The text on investments in other companies names several equity instruments as examples. List all of them.

◆ Document segment
++++++

The many different reasons why companies invest in other companies creates significant accounting and disclosure challenges for standard setters. For example, how are investments to be classified and reported in order to provide relevant information about the investments to the stakeholders? What is the best measurement—cost or fair value? How should investments be reported if the investment’s value were to suddenly decline in the market place? Are there differences in the accounting treatments and reporting requirements between IFRS and ASPE? These are all relevant accounting issues that will be examined in this chapter.

Companies may hold investments for many reasons, including:

  1. to have the capital appreciate
  2. to earn dividends, interest or other income

What are Investments?

Investments are financial assets. Chapter 6: Cash and Receivables, defines financial assets as those that have contractual rights to receive cash or other financial assets from another party. Examples of intercorporate investments include the purchase of another company’s debt instruments (such as bonds or convertible debt) or equity instruments (such as common shares, preferred shares, options, rights, and warrants). The company purchasing the investment (investor) will report these purchases as investment assets, while the company whose bonds or shares were purchased (investee) will report these as liabilities or equity respectively. For this reason, intercorporate investments are financial instruments because the financial asset reported by one company gives rise to a financial liability or equity instrument in another company.

++++++

◆ Records shown

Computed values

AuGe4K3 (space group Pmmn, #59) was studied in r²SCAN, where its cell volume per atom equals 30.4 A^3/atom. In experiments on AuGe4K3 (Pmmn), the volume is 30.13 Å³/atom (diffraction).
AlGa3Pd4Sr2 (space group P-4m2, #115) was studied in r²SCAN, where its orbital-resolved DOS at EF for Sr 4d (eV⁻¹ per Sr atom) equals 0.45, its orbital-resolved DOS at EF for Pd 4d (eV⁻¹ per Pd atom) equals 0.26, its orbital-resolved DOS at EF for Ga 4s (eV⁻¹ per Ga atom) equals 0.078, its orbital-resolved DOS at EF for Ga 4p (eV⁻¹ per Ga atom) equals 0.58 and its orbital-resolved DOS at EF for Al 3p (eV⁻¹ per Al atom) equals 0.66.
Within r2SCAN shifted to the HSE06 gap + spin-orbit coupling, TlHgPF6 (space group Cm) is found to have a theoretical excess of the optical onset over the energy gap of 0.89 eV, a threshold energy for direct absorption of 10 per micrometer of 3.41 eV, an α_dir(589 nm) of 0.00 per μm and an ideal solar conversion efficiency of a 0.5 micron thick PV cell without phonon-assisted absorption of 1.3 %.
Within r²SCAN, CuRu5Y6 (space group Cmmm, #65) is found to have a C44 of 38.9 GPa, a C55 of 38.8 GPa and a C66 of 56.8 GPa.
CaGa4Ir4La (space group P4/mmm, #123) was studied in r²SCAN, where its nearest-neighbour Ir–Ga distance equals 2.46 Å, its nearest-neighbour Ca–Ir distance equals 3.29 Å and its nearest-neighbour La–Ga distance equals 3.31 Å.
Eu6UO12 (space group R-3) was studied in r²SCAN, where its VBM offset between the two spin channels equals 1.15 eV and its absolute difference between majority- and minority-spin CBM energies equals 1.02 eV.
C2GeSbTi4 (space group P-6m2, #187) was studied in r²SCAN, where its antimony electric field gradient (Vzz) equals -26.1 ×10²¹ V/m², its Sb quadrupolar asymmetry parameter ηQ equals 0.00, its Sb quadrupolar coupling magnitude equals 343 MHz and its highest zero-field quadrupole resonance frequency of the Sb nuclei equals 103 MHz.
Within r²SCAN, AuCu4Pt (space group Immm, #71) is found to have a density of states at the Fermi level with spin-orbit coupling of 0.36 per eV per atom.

++++++

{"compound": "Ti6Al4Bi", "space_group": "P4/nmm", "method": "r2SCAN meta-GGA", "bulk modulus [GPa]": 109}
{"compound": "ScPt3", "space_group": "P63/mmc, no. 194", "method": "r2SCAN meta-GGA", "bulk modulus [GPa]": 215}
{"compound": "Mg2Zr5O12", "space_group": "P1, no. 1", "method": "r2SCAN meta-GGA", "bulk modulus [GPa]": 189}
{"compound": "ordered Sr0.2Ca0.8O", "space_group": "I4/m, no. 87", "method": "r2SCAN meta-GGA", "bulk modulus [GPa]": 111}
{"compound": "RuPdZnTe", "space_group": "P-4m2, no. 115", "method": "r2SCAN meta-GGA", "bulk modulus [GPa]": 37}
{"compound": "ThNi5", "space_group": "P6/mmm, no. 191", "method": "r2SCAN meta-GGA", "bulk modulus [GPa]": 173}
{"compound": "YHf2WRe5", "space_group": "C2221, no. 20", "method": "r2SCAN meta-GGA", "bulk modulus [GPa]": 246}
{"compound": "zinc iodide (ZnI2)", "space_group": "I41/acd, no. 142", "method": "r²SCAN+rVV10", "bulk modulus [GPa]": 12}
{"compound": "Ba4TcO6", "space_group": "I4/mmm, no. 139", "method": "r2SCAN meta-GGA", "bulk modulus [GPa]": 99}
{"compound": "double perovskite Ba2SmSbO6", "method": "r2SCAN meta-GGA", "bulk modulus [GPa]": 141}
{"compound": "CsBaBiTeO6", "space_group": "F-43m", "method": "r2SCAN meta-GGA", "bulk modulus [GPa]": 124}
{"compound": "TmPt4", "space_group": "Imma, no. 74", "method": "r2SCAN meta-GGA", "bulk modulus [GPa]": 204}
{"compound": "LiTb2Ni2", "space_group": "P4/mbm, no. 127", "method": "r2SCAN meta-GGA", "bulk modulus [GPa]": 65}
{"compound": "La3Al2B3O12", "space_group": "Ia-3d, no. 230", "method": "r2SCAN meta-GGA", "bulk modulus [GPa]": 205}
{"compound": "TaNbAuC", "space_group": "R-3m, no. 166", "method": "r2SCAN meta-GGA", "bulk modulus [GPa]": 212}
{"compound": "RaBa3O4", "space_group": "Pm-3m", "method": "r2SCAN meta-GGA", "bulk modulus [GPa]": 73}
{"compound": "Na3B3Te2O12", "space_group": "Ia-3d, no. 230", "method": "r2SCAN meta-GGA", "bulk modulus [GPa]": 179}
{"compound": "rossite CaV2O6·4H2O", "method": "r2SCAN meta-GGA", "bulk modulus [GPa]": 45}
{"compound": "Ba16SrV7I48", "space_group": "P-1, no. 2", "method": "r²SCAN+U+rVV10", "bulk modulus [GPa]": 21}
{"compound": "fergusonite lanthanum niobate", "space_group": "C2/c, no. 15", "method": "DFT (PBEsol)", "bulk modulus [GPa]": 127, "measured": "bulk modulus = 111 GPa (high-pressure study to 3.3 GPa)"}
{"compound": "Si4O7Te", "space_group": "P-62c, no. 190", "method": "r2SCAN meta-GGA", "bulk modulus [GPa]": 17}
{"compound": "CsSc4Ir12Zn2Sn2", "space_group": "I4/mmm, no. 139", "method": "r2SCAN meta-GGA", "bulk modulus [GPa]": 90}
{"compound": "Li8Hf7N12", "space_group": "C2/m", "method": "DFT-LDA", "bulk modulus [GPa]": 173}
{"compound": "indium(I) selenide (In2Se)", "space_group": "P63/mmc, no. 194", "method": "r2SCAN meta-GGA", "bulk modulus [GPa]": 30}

++++++

◆ Task solution
- common shares
- preferred shares
- options
- rights
- warrants